Although many of the above effects are difficult to estimate, they can be created with qualifying assumptions. Reports such as Ex post analysis of economic impacts from wind power development in U.S. counties could be used in creating these profiles. Just attempting to create these profiles highlights the information that is most needed and useful at this point.
A final webpage for the site would include an annotated list of political actions that are being promoted by mainstream environmental groups on renewable clean energy, both statewide and nationally, with links for those who wish to participate, and a link to the following, second type of website.
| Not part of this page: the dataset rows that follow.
Computed values

compound	space group	system	functional	remark	result
Ga5Al2As4Sb3	R3m, rhombohedral	(10-10) plane strained biaxially by -0.5%	r2SCAN+D4	-	elastic strain energy 0.529 meV atom⁻¹; mean in-plane normal stress in the tension-positive convention -0.689 GPa
MgZnO2	P-4m2	+2% biaxial strain in the (001) plane, other dimensions held	r²SCAN	-	elastic strain energy 8.100 meV atom⁻¹; mean in-plane normal stress in the tension-positive convention 5.450 GPa
beta-Si3N4	P63/m	-2% uniaxial strain along [0001]	PET-OMat-S (machine-learned potential)	-	elastic strain energy 6.452 meV atom⁻¹; stress along the uniaxial loading direction (positive for tension) -9.893 GPa
Rb5AuI4	I4/mmm, tetragonal	(001) plane strained biaxially by +1.5%	r²SCAN	-	elastic strain energy 1.932 meV atom⁻¹; mean in-plane normal stress in the tension-positive convention 0.401 GPa
Cs2Cd2SSe2	C2/m, monoclinic	(100) plane strained biaxially by -2%	PBEsol	-	elastic strain energy 3.332 meV atom⁻¹; mean in-plane normal stress in the tension-positive convention -0.839 GPa
PtCl3I	C2/m, monoclinic	(001)-plane biaxial strain: +2.4%, cell clamped out of plane	rVV10	-	elastic strain energy 7.300 meV atom⁻¹; mean in-plane normal stress in the tension-positive convention 1.794 GPa
LiCuHfBr6	R3, rhombohedral	applied [1-100]–[0001] shear of +2.25%	r2SCAN+D3(BJ)	-	elastic strain energy 0.235 meV atom⁻¹; shear stress σs 0.125 GPa
Cs4BaSr3Bi4	I-42m	+1.6% biaxial strain in the (001) plane	PBEsol	-	elastic strain energy 1.551 meV atom⁻¹; mean in-plane normal stress in the tension-positive convention 0.307 GPa
As2Se3	C2/m	-3% uniaxial strain along [100]	r2SCAN+D3(BJ)	-	elastic strain energy 3.050 meV atom⁻¹; stress along the uniaxial loading direction (positive for tension) -1.415 GPa
ordered Mg0.4Cd0.6S0.6Se0.4	R3m, rhombohedral	(0001) plane strained biaxially by -1.5%	PBEsol	-	elastic strain energy 3.299 meV atom⁻¹; mean in-plane normal stress in the tension-positive convention -1.406 GPa
InGa5P5Sb	P3m1, trigonal	(0001)-plane biaxial strain: +2.4%, cell clamped out of plane	GFN1-xTB (tight binding)	-	elastic strain energy 13.07 meV atom⁻¹; mean in-plane normal stress in the tension-positive convention 3.459 GPa
silicon(II) sulfide (SiS)	Cmc21, orthorhombic	(010) plane strained biaxially by +1%	LDA	-	elastic strain energy 1.614 meV atom⁻¹; mean in-plane normal stress in the tension-positive convention 1.266 GPa
ordered CuIn0.5Al0.5S2	I-42m, tetragonal	-3% axial strain in the [001] direction	r2SCAN+D3(BJ)-ATM	-	elastic strain energy 3.000 meV atom⁻¹; stress along the uniaxial loading direction (positive for tension) -1.593 GPa
calcium metavanadate (CaV2O6)	C2/m, monoclinic	+0.5% axial strain in the [001] direction	rev-vdW-DF2	-	elastic strain energy 0.069 meV atom⁻¹; stress along the uniaxial loading direction (positive for tension) 0.321 GPa
stannous bromide (SnBr2)	C2/m, monoclinic	uniaxial strain ∥ [100]: +1.5%, transverse dimensions constant	rVV10	-	elastic strain energy 0.552 meV atom⁻¹; stress along the uniaxial loading direction (positive for tension) 0.367 GPa
tellurium(VI) oxide (TeO3)	R-3c, rhombohedral	(10-10) plane strained biaxially by -0.8%	PET-MAD-S 1.6 (machine-learned potential)	-	elastic strain energy 1.352 meV atom⁻¹; mean in-plane normal stress in the tension-positive convention -2.368 GPa
zincblende Si0.5Ge0.5	F-43m, cubic	(110) plane strained biaxially by +1.2%	PBEsol	-	elastic strain energy 3.361 meV atom⁻¹; mean in-plane normal stress in the tension-positive convention 2.161 GPa
Sn2Ge7Si3	P3m1, trigonal	applied [1-100]–[11-20] shear of +4.5%	SG4	-	elastic strain energy 4.566 meV atom⁻¹; shear stress σs 1.341 GPa
α-V2O5	Pmmn	+2.25% shear strain between [010] and [100]	MACE-MPA-0 (machine-learned potential)	doubtful: it relaxed to a cell whose proportions differ from the given one's by over 8%	elastic strain energy 0.874 meV atom⁻¹; shear stress σs 0.865 GPa
Si	Ia-3	-3% biaxial strain in the (001) plane, other dimensions held	r²SCAN	-	elastic strain energy 25.79 meV atom⁻¹; mean in-plane normal stress in the tension-positive convention -7.794 GPa
MgCd3S2Se2	R3m	+2% biaxial strain in the (0001) plane, other dimensions held	PET-OMat-S (machine-learned potential)	-	elastic strain energy 7.844 meV atom⁻¹; mean in-plane normal stress in the tension-positive convention 2.765 GPa
Sr2Mg2PdPtSi4	C222, orthorhombic	(100) plane strained biaxially by +2.25%	PET-OMat-S (machine-learned potential)	-	elastic strain energy 9.337 meV atom⁻¹; mean in-plane normal stress in the tension-positive convention 3.299 GPa
YScIn2N4	P2/m, monoclinic	(001)-plane biaxial strain: +2.4%, cell clamped out of plane	PET-OMat-S+D3(BJ) (machine-learned potential)	-	elastic strain energy 18.16 meV atom⁻¹; mean in-plane normal stress in the tension-positive convention 9.074 GPa
ZnTe	P6422	+2.25% uniaxial strain along [0001], other dimensions held	r²SCAN	-	elastic strain energy 3.861 meV atom⁻¹; stress along the uniaxial loading direction (positive for tension) 2.099 GPa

1. TiVMo2N4 [P-6m2], (11-20) surface, 4.2 Å film: WC (remark: doubtful: it includes the strain energy of another functional's geometry) surface energy 3.03 J/m²
2. (10-10) RhIrTa surface [P6_3/mmc, #194], t_film = 15.2 Å: HSE06 (remark: doubtful: it includes the strain energy of another functional's geometry) surface energy 2.55 J/m²
3. (100) NiCuO2 surface [C2/m, #12], t_film = 12.1 Å: r2SCAN (remark: doubtful) surface energy 0.78 J/m²
4. Nb2TiC3 [C2/m], (010) surface, 14.0 Å film: SCAN+rVV10 (remark: doubtful: it includes the strain energy of another functional's geometry) surface energy 3.68 J/m²
5. (010) AuRbCsP surface [Ama2, #40], t_film = 7.6 Å: LDA (remark: doubtful: it includes the strain energy of another functional's geometry) surface energy 0.51 J/m²
6. (110) half-Heusler PbPtHf surface [F-43m, #216], t_film = 9.1 Å: r2SCAN surface energy 1.60 J/m²
7. (11-20) Pd2TeSe6 surface [P-31m, #162], t_film = 10.1 Å: HSE06 (remark: doubtful: it includes the strain energy of another functional's geometry) surface energy -0.09 J/m²
8. (100) CuPt2Y surface [I4/mmm, #139], t_film = 4.1 Å: MACE-MPA-0 (machine-learned potential) surface energy 1.26 J/m²
9. (110) ordered PbS0.5Se0.5 surface [P4/nmm, #129], t_film = 12.3 Å: HSE03 (remark: doubtful: it includes the strain energy of another functional's geometry) surface energy 0.12 J/m²
10. TiW3 [Fm-3m], (110) surface, 11.1 Å film: HSE06 (remark: doubtful: it includes the strain energy of another functional's geometry) surface energy 3.18 J/m²
11. (110) ZnAgSc4 surface [P4/mmm, #123], t_film = 6.9 Å: mBEEF (remark: doubtful: it includes the strain energy of another functional's geometry) surface energy 1.11 J/m²
12. (101) In4AgAu surface [P4/mmm, #123], t_film = 15.1 Å: r2SCAN+SOC surface energy 0.66 J/m²
13. (110) AgPd2Sb surface [Fm-3m, #225], t_film = 4.6 Å: LDA (remark: doubtful: it includes the strain energy of another functional's geometry) surface energy 1.07 J/m²
14. (110) Ru5TaSi4 surface [P4/mmm, #123], t_film = 6.2 Å: vdW-DF-C09 (remark: doubtful: it includes the strain energy of another functional's geometry) surface energy 2.52 J/m²
15. (110) zinc-blende beryllium polonide surface, t_film = 10.3 Å: PBEsol surface energy 0.42 J/m²
16. (111) SnFe3 surface [Pm-3m, #221], t_film = 8.6 Å: TM (remark: doubtful: it includes the strain energy of another functional's geometry) surface energy 1.73 J/m²
17. (110) inverse Heusler CoMn2Sb surface, t_film = 4.2 Å: PBEsol surface energy 1.57 J/m²
18. (001) Cd2Hg surface [I4/mmm, #139], t_film = 13.0 Å: r2SCAN surface energy 0.80 J/m²
19. (110) wolframite-type scandium orthotantalate surface [P2/c, #13], t_film = 11.0 Å: MACE-MPA-0 (machine-learned potential) surface energy 1.33 J/m²
20. (110) GaRu2W surface [P4/mmm, #123], t_film = 6.3 Å: TM (remark: doubtful: it includes the strain energy of another functional's geometry) surface energy 2.79 J/m²
21. (010) α-tungsten diphosphide surface, t_film = 9.4 Å: PBEsol surface energy 2.06 J/m²
22. WTi2VC4 [R3m], (11-20) surface, 7.5 Å film: SOGGA (remark: doubtful: it includes the strain energy of another functional's geometry) surface energy 3.54 J/m²
23. (010) KCNS surface [Pbcm, #57], t_film = 6.6 Å: r2SCAN surface energy 0.20 J/m²
24. (100) Hf6C3N2O surface [C2/m, #12], t_film = 6.8 Å: MS-B86bl (remark: doubtful: it includes the strain energy of another functional's geometry) surface energy 1.89 J/m²
25. (11-20) InZrSeS surface [R3m, #160], t_film = 7.2 Å: PBEsol surface energy 0.69 J/m²
26. (10-10) ZnTi2N MAX phase surface, t_film = 10.3 Å: PBEsol surface energy 2.40 J/m²
27. (10-10) MoSc6As2 surface [P-62m, #189], t_film = 18.8 Å: PBEsol surface energy 1.12 J/m²
28. BaGaAlTe4 [P4/nbm], (100) surface, 16.8 Å film: PET-OMat-S (machine-learned potential) surface energy 0.15 J/m²
29. Ni2Si [P4/nmm], (100) surface, 11.9 Å film: HSE03 (remark: doubtful: it includes the strain energy of another functional's geometry) surface energy 1.95 J/m²
30. (001) Ni2PtCo2 surface [C2/m, #12], t_film = 4.0 Å: PBEsol surface energy 2.91 J/m²
31. CrMnAl2 [P4mm], (110) surface, 10.2 Å film: HSE06 (remark: doubtful: it includes the strain energy of another functional's geometry) surface energy 2.00 J/m²
32. (110) ordered MgZr0.5Ti0.5 surface [P4mm, #99], t_film = 6.3 Å: PBEsol surface energy 1.37 J/m²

Computed values

r2SCAN+rVV10 gives La4C9 in I-43d a mass density of 5.42 g/cm^3, an energy relative to the most stable decomposition products of 45 meV per atom and a cohesive energy (E<sub>coh</sub>) of 6.91 eV per atom.
r2SCAN predicts that the (001) face of Ti<sub>4</sub>N<sub>5</sub> (titanium nitride) in P-1, #2 has a surface energy γ of 1.28 J/m².
r2SCAN gives NiCo<sub>2</sub>Mn<sub>2</sub>GeSb in Pmn2<sub>1</sub>, #31 a volume per atom of 13.8 Å^3/atom.
r2SCAN gives Ba<sub>5</sub>Hf<sub>2</sub>S<sub>11</sub> (barium hafnium sulfide) in P-1, #2 a formation energy from the elements of -1.98 eV per atom.
r2SCAN gives YSiTe<sub>3</sub> in P2<sub>1</sub>/c, #14 an optical dielectric constant calculated with r2SCAN of 9.92.
r2SCAN predicts that Y3Tl2C2 in R-3m has a mass density of 7.51 g/cm^3, an energy relative to the most stable decomposition products of 86 meV per atom, a cohesive energy (E<sub>coh</sub>) of 4.94 eV per atom and an electronic density of states at the Fermi level N(E<sub>F</sub>) of 0.46 per eV per atom.
r2SCAN+rVV10 predicts that Sr<sub>4</sub>Sb<sub>2</sub>Te(001) in I-42d, #122 has a surface energy γ of 0.75 J/m².
learned potential, on a structure that it relaxed and DFT didn't gives Rh<sub>3</sub>Mo<sub>2</sub>VTi<sub>2</sub>C<sub>4</sub>(0001) in P6<sub>3</sub>/mmc, #194 (slab: large) a H<sub>2</sub>O adsorption energy from a machine learning potential (structure relaxed with that potential, not DFT) of -0.47 eV, a NH<sub>3</sub> adsorption energy from a machine learning potential (structure relaxed with that potential, not DFT) of -0.99 eV and a MLIP adsorption energy difference (H<sub>2</sub>O minus NH<sub>3</sub>) on an MLIP-relaxed structure without DFT relaxation of 0.51 eV.
r2SCAN gives intermetallic Co<sub>2</sub>Ni<sub>2</sub>Cu in I4/mmm, #139 a shear elastic modulus of 94 GPa and an E-modulus of 244 GPa.
r2SCAN predicts that Ca<sub>2</sub>Ni<sub>9</sub>B (calcium nickel boride) in P6/mmm, #191 has a volume per atom of 12.8 Å^3/atom.
r2SCAN+rVV10 predicts that Pd5InAl2 in Pbam has a computed bandgap energy of 0.00 eV.
r2SCAN predicts that Ta<sub>3</sub>Sc<sub>6</sub>C<sub>6</sub>S<sub>2</sub>Br(0001) in P6<sub>3</sub>/mmc, #194 has a work function φ of 3.75 eV.
r2SCAN+rVV10 gives K<sub>3</sub>SbSe<sub>3</sub>S in R3c, #161 a compression modulus of 17 GPa.
HSE06 predicts that Bi<sub>2</sub>O<sub>3</sub> (bismuth oxide) in I-43d, #220 has a computed bandgap energy of 3.93 eV. In experiments on Bi2O3 (α, monoclinic, P21/c), the band gap is 2.8 eV.
r2SCAN predicts that Sc<sub>2</sub>GeO<sub>5</sub> in Cmcm, #63 has a formation energy from the elements of -3.04 eV per atom.
r2SCAN gives Mn<sub>3</sub>Ge (manganese germanide) in I4mm, #107 a volume per atom of 13.8 Å^3/atom.
PBEsol gives a neutral N vacancy in BaHfN2 in P4/nmm a total magnetic moment difference (cell with one vacancy minus perfect cell) of 0.00 μ_B.
r2SCAN predicts that interstitial H in Sc3Zr3Ni2 in Cm has an E<sub>bind</sub> (single H interstitial) of 0.99 eV, a V(host + one H atom) − V(host) of 1.5 Å3 and a M<sub>tot</sub>(host cell + one H atom) − M<sub>tot</sub>(host cell) of -0.63 μ_B.
r2SCAN+U predicts that GaCu<sub>5</sub>Ge<sub>5</sub>BO<sub>18</sub> in P1, #1 has a volume per atom of 16.2 Å^3/atom.
HSE06 predicts that AuAlF8 in P21 has a computed bandgap energy of 3.60 eV.
r2SCAN gives Mg<sub>4</sub>CoIr<sub>6</sub>P<sub>6</sub> (magnesium cobalt iridium phosphide) in Im-3m, #229 a compression modulus of 147 GPa.
r2SCAN gives ordered Hf<sub>0.5</sub>Zr<sub>0.5</sub>O<sub>2</sub> in P2<sub>1</sub>, #4 a compression modulus of 214 GPa.
r2SCAN predicts that Li<sub>4</sub>CuGaSe<sub>4</sub> (lithium copper gallium selenide) in P2<sub>1</sub>/m, #11 has a net magnetization of 0.00 μ_B/atom.
r2SCAN predicts that Th<sub>3</sub>CO<sub>4</sub>(10-14) in R-3m, #166 has a surface energy γ of 0.96 J/m².
r2SCAN predicts that intermetallic Pd<sub>2</sub>AuAl in P4/mbm, #127 has a volume per atom of 15.2 Å^3/atom.
r2SCAN gives Heusler Pd2HfAl in Fm-3m a net magnetization of 0.00 μ_B/atom.
PBEsol gives Ga<sub>3</sub>CuNi<sub>2</sub>Y<sub>6</sub>Lu<sub>6</sub>Ge<sub>6</sub> in P2<sub>1</sub>/m, #11 a net magnetization of 0.00 μ_B/atom.
r2SCAN gives Nb<sub>4</sub>Ni<sub>14</sub>TlTe<sub>2</sub> (niobium nickel thallium telluride) in I4/mmm, #139 a volume per atom of 14.6 Å^3/atom.
r2SCAN+rVV10 predicts that AuP<sub>5</sub>O<sub>13</sub> in Cc, #9 has a net magnetization of 0.00 μ_B/atom.
HSE06 predicts that Re<sub>2</sub>Mo<sub>3</sub>Ba<sub>3</sub>Cs<sub>2</sub>O<sub>20</sub> in I-42d, #122 has a computed bandgap energy of 4.71 eV.
r2SCAN+U predicts that Sr<sub>4</sub>MnTiO<sub>8</sub> (strontium manganese titanium oxide) in Cmmm, #65 has a net magnetization of 0.00 μ_B/atom.
r2SCAN+rVV10 predicts that Tl<sub>2</sub>WO<sub>4</sub> (thallium tungsten oxide) in P2<sub>1</sub>2<sub>1</sub>2<sub>1</sub>, #19 has a formation energy from the elements of -1.75 eV per atom. In the lab, Tl2WO4 (phase not stated) shows a formation enthalpy of -1159 kJ/mol (298 K).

First-principles data

[LDA] CuAuAg7 [P312] (remark: doubtful: it includes the strain energy of another functional's geometry): alloy formation enthalpy from the P-31m parent compounds Au2Ag7 and Cu2Ag7 = -7.111 meV/atom
[r2SCAN+D3(BJ)] ZrSnSe4 [Pmn21], Ta substituting for Zr, 1 in 4 (remark: doubtful): c-axis length = 12.41 Å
Simulation summary

At the PET-OMat-S (machine-learned potential) level, Ca₂Mg₄PdPt₃ (space group Amm2) shows a bulk modulus B of 69 GPa. At the DFT (PBEsol) level, TiRh4Zn2Al (space group P4/mmm) shows a bulk modulus B of 213 GPa. At the SevenNet-0 (machine-learned potential) level, Cu₂CoSiSe₄ (space group Fmm2) shows a bulk modulus B of 63 GPa. At the DFT (PBEsol) level, Sn₅CdSe₆ (space group C2/m) shows a bulk modulus B of 56 GPa. According to DFT (PBEsol), Pd₃Ir₃GeSi₂ (space group P-6) has a bulk modulus B of 232 GPa. At the DFT (PBEsol) level, Cs₂PbBr₄ (space group C2/m) shows a bulk modulus B of 16 GPa. At the PET-OMat-S (machine-learned potential) level, IrPtSn4 (space group P4/mmm) shows a bulk modulus B of 95 GPa. According to PET-OMAD-S (machine-learned potential), alpha-BeO has a bulk modulus B of 209 GPa. When BeO (P63mc) is measured, the bulk modulus is 210 GPa (bromellite). According to DFT (PBEsol), MgSiO₃ post-perovskite (space group Cmcm) has a bulk modulus B of 213 GPa. Experiment gives MgSiO3 (Cmcm) a bulk modulus of 248 GPa (post-perovskite, zero-pressure value from equation-of-state fit to high-pressure data, laser-heated diamond anvil cell). According to MACE-MPA-0+D3(BJ) (machine-learned potential), Zr3Se2SH3Cl3 (space group Cm) has a bulk modulus B of 47 GPa. At the PET-OMAD-S (machine-learned potential) level, In2AlSb3 (space group I-4m2) shows a bulk modulus B of 46 GPa. According to PET-OMat-S (machine-learned potential), Ca4Zn4Si3Ge (space group Imm2) has a bulk modulus B of 45 GPa. According to SevenNet-l3i5 (machine-learned potential), LaNaOSe (space group P4/nmm) has a bulk modulus B of 59 GPa. At the DFT-LDA level, RbTlS₅ (space group Cm) shows a bulk modulus B of 19 GPa. According to PET-OMAD-S (machine-learned potential), alpha-MgH2 (space group P42/mnm) has a bulk modulus B of 53 GPa. Experimentally, it has a bulk modulus of 43 GPa (give or take 2, at room temperature). At the HSE06 hybrid DFT level, BaAgZnGa₂ (space group I-4m2) shows a bulk modulus B of 50 GPa.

The second type of needed online infrastructure is a media clearinghouse on clean energy to facilitate public awareness of the benefits of renewable clean energy. Such a website would have an easily accessible pool of resources. It would include a list of graphic resource websites (still and video), and a gallery of graphics (photos, illustrations, clipart, videos) coded so that a journalist knows the conditions under which it can be used instantly – with an included link to automatically request permission or further qualifications, if necessary. Another webpage would be a resource page, that would in turn lead to further pages: an annotated list of relevant cc news outlets, an annotated list of relevant studies, articles, and reports, and an annotated list of informational websites.
Both types of websites would facilitate media and journalists who want to promote clean energy, and, more importantly, inform voters, who want to understand personally how clean energy is relevant to them and their needs. Both websites need to be available in Spanish, and outreach to the Hispanic community. This online infrastructure would also help green organizations to politically mobilize voters around clean energy, state by state, and form the voting bloc needed to pressure Congress to action.
Ideally, an organization should be created specifically to form such a voting bloc. It’s not enough for Congress to realize, grudgingly after an election, that clean energy might be a voting priority. Like the Tea Party, clean energy proponents need to create a visible voting presence that motivates Congress to act accordingly, well before elections.
Creating these websites would be a great opportunity for organizations devoted to communication on climate change or clean energy to fill the existing vacuum in education and outreach needed to transform concerned citizens into vocal, empowered voters, and a well-defined renewable clean energy voting bloc that Congress can respect, as it eyes the next Congressional election in 2014.